A: As we waited at our table, a detective character who is most definitely not a professor at Wofford accused us of making too much eye contact with him as he stared us down across the room. We received a sticky note that simply read: probably guilty. Of course, there’s no way he could have suspected us for our true crime – murdering hundreds if not thousands of Oxford commas, trees, and rumors on campus, our hands stained deeper than any shade of blood red: black ink.

E: It’s hard to be the criminals hiding on the bench behind newspapers when newspapers are, in fact, the crime you have committed. I was prepared to oust Addie at any given point. She hadn’t dressed up for the occasion, after all. Weirdly enough, she looked like that blond woman from ABBA.

A: It was purely coincidental, but I had at least two people tell me that my ABBA costume was on point.

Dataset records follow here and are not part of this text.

Relaxed structures: Ca2MgZn3

In Ca2MgZn3, one Mg atom in 6 was replaced by Cu, Ag or Cd. All runs used one cell of 36 atoms, in which the atoms and the lattice relaxed.

Ca2MgZn3 (P63/mmc), relaxed in r2SCAN:
{"group": "P6_3/mmc", "cell": {"a": 5.725, "c": 9.106}, "sites": [["Ca", "4f", "1/3", "2/3", 0.0645], ["Mg", "2a", 0, 0, 0], ["Zn", "6h", 0.1744, 0.3488, 0.75]]}

Ca2MgZn3 (P63/mmc), relaxed in PBEsol:
{"group": "P6_3/mmc", "cell": {"a": 5.669, "c": 9.049}, "sites": [["Ca", "4f", "1/3", "2/3", 0.565], ["Mg", "2a", 0, 0, 0], ["Zn", "6h", 0.1743, 0.3487, 0.25]]}

Ca2MgZn3 (P63/mmc), relaxed in HSE06:
{"group": "P6_3/mmc", "cell": {"a": 5.816, "c": 9.244}, "sites": [["Ca", "4f", "1/3", "2/3", 0.0637], ["Mg", "2a", 0, 0, 0], ["Zn", "6h", 0.1736, 0.3471, 0.75]]}

Ca2MgZn3 (P63/mmc), relaxed in HSEsol:
{"group": "P6_3/mmc", "cell": {"a": 5.732, "c": 9.146}, "sites": [["Ca", "4f", "1/3", "2/3", 0.5644], ["Mg", "2a", 0, 0, 0], ["Zn", "6h", 0.1738, 0.3475, 0.25]]}

Cu substituting for Mg in Ca2MgZn3 (P63/mmc), 1 in 6, relaxed in r2SCAN:
{"group": "P-31m", "cell": {"a": 9.838, "c": 9.057}, "sites": [["Ca", "6k", 0, 0.3275, 0.0627], ["Ca", "6k", 0, 0.3333, 0.4358], ["Cu", "1a", 0, 0, 0], ["Mg", "1b", 0, 0, 0.5], ["Mg", "2c", "1/3", "2/3", 0], ["Mg", "2d", "1/3", "2/3", 0.5], ["Zn", "6k", 0, 0.1627, 0.7601], ["Zn", "12l", 0.1575, 0.4899, 0.7504]]}

Cu substituting for Mg in Ca2MgZn3 (P63/mmc), 1 in 6, relaxed in PBEsol:
{"group": "P-31m", "cell": {"a": 9.746, "c": 8.994}, "sites": [["Ca", "6k", 0, 0.3275, 0.063], ["Ca", "6k", 0, 0.3333, 0.4353], ["Cu", "1a", 0, 0, 0], ["Mg", "1b", 0, 0, 0.5], ["Mg", "2c", "1/3", "2/3", 0], ["Mg", "2d", "1/3", "2/3", 0.5], ["Zn", "6k", 0, 0.1634, 0.7606], ["Zn", "12l", 0.1579, 0.4899, 0.7503]]}

Cu substituting for Mg in Ca2MgZn3 (P63/mmc), 1 in 6, relaxed in HSE06:
{"group": "P-31m", "cell": {"a": 9.996, "c": 9.21}, "sites": [["Ca", "6k", 0, 0.3285, 0.0625], ["Ca", "6k", 0, 0.3333, 0.4363], ["Cu", "1a", 0, 0, 0], ["Mg", "1b", 0, 0, 0.5], ["Mg", "2c", "1/3", "2/3", 0], ["Mg", "2d", "1/3", "2/3", 0.5], ["Zn", "6k", 0, 0.1634, 0.7594], ["Zn", "12l", 0.1588, 0.4908, 0.7504]]}

Cu substituting for Mg in Ca2MgZn3 (P63/mmc), 1 in 6, relaxed in HSEsol:
{"group": "P-31m", "cell": {"a": 9.851, "c": 9.102}, "sites": [["Ca", "6k", 0, 0.3281, 0.0627], ["Ca", "6k", 0, "1/3", 0.4356], ["Cu", "1a", 0, 0, 0], ["Mg", "1b", 0, 0, 0.5], ["Mg", "2c", "1/3", "2/3", 0], ["Mg", "2d", "1/3", "2/3", 0.5], ["Zn", "6k", 0, 0.1631, 0.7602], ["Zn", "12l", 0.1584, 0.4905, 0.7504]]}

Ag substituting for Mg in Ca2MgZn3 (P63/mmc), 1 in 6, relaxed in r2SCAN:
{"group": "P-31m", "cell": {"a": 9.854, "c": 9.111}, "sites": [["Ag", "1a", 0, 0, 0], ["Ca", "6k", 0, 0.3291, 0.0639], ["Ca", "6k", 0, 0.3335, 0.436], ["Mg", "1b", 0, 0, 0.5], ["Mg", "2c", "1/3", "2/3", 0], ["Mg", "2d", "1/3", "2/3", 0.5], ["Zn", "6k", 0, 0.1681, 0.7527], ["Zn", "12l", 0.1584, 0.491, 0.7505]]}

Ag substituting for Mg in Ca2MgZn3 (P63/mmc), 1 in 6, relaxed in PBEsol:
{"group": "P-31m", "cell": {"a": 9.76, "c": 9.043}, "sites": [["Ag", "1a", 0, 0, 0], ["Ca", "6k", 0, 0.3289, 0.0643], ["Ca", "6k", 0, 0.3334, 0.4357], ["Mg", "1b", 0, 0, 0.5], ["Mg", "2c", "1/3", "2/3", 0], ["Mg", "2d", "1/3", "2/3", 0.5], ["Zn", "6k", 0, 0.1683, 0.7534], ["Zn", "12l", 0.1586, 0.4911, 0.7504]]}

Ag substituting for Mg in Ca2MgZn3 (P63/mmc), 1 in 6, relaxed in HSE06:
{"group": "P-31m", "cell": {"a": 10.01, "c": 9.255}, "sites": [["Ag", "1a", 0, 0, 0], ["Ca", "6k", 0, 0.3296, 0.0633], ["Ca", "6k", 0, 0.3334, 0.4366], ["Mg", "1b", 0, 0, 0.5], ["Mg", "2c", "1/3", "2/3", 0], ["Mg", "2d", "1/3", "2/3", 0.5], ["Zn", "6k", 0, 0.1678, 0.7529], ["Zn", "12l", 0.1594, 0.4918, 0.7504]]}

Ag substituting for Mg in Ca2MgZn3 (P63/mmc), 1 in 6, relaxed in HSEsol:
{"group": "P-31m", "cell": {"a": 9.865, "c": 9.146}, "sites": [["Ag", "1a", 0, 0, 0], ["Ca", "6k", 0, 0.3292, 0.0638], ["Ca", "6k", 0, 0.3334, 0.4361], ["Mg", "1b", 0, 0, 0.5], ["Mg", "2c", "1/3", "2/3", 0], ["Mg", "2d", "1/3", "2/3", 0.5], ["Zn", "6k", 0, 0.1675, 0.7539], ["Zn", "12l", 0.1591, 0.4916, 0.7504]]}

Cd substituting for Mg in Ca2MgZn3 (P63/mmc), 1 in 6, relaxed in r2SCAN:
{"group": "P-31m", "cell": {"a": 9.892, "c": 9.105}, "sites": [["Ca", "6k", 0, 0.3309, 0.0647], ["Ca", "6k", 0, 0.3336, 0.4366], ["Cd", "1a", 0, 0, 0], ["Mg", "1b", 0, 0, 0.5], ["Mg", "2c", "1/3", "2/3", 0], ["Mg", "2d", "1/3", "2/3", 0.5], ["Zn", "6k", 0, 0.1735, 0.7494], ["Zn", "12l", 0.1592, 0.4922, 0.7502]]}

Cd substituting for Mg in Ca2MgZn3 (P63/mmc), 1 in 6, relaxed in PBEsol:
{"group": "P-31m", "cell": {"a": 9.797, "c": 9.039}, "sites": [["Ca", "6k", 0, 0.3308, 0.0651], ["Ca", "6k", 0, 0.3335, 0.4363], ["Cd", "1a", 0, 0, 0], ["Mg", "1b", 0, 0, 0.5], ["Mg", "2c", "1/3", "2/3", 0], ["Mg", "2d", "1/3", "2/3", 0.5], ["Zn", "6k", 0, 0.1732, 0.7499], ["Zn", "12l", 0.1591, 0.4922, 0.7502]]}

Cd substituting for Mg in Ca2MgZn3 (P63/mmc), 1 in 6, relaxed in HSE06:
{"group": "P-31m", "cell": {"a": 10.047, "c": 9.244}, "sites": [["Ca", "6k", 0, 0.3311, 0.064], ["Ca", "6k", 0, 0.3336, 0.4373], ["Cd", "1a", 0, 0, 0], ["Mg", "1b", 0, 0, 0.5], ["Mg", "2c", "1/3", "2/3", 0], ["Mg", "2d", "1/3", "2/3", 0.5], ["Zn", "6k", 0, 0.1728, 0.7495], ["Zn", "12l", 0.1601, 0.493, 0.7502]]}

Cd substituting for Mg in Ca2MgZn3 (P63/mmc), 1 in 6, relaxed in HSEsol:
{"group": "P-31m", "cell": {"a": 9.902, "c": 9.135}, "sites": [["Ca", "6k", 0, 0.3308, 0.0645], ["Ca", "6k", 0, 0.3335, 0.4369], ["Cd", "1a", 0, 0, 0], ["Mg", "1b", 0, 0, 0.5], ["Mg", "2c", "1/3", "2/3", 0], ["Mg", "2d", "1/3", "2/3", 0.5], ["Zn", "6k", 0, 0.1724, 0.7505], ["Zn", "12l", 0.1598, 0.4927, 0.7501]]}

E: This Dancing Queen and I, however, were not going down in flames together. Since it was Halloween, though, who knows if we wouldn’t have come back from the dead (cue spooky music).

A: What people assume to be the dead are really living corpses – zombies, animated and alive and devouring your thoughts. Yes, that’s right. The living dead are newspapers.

E: Newspapers are also like turkeys. I like them both. They have stuff inside of them. Your one racist relative takes the leg and spews it on your face. Flashbacks to your childhood rear up and you cry in a sad ball, wishing you didn’t have to keep writing a paper and a philosophy outline. I’m sorry, what were we talking about again?

A: I think the moral of this story is that passion can look a lot like murder. Now that that I’ve read that sentence in print, it sounds highly concerning. Regardless, be sure to celebrate November with news – Happy Newsember!

Caption: Elaine Best and Addie Lawrence attempt to sway the jury with their bambi eyes only to be declared “Probably Guilty” to the murder at the Hub City Taphouse.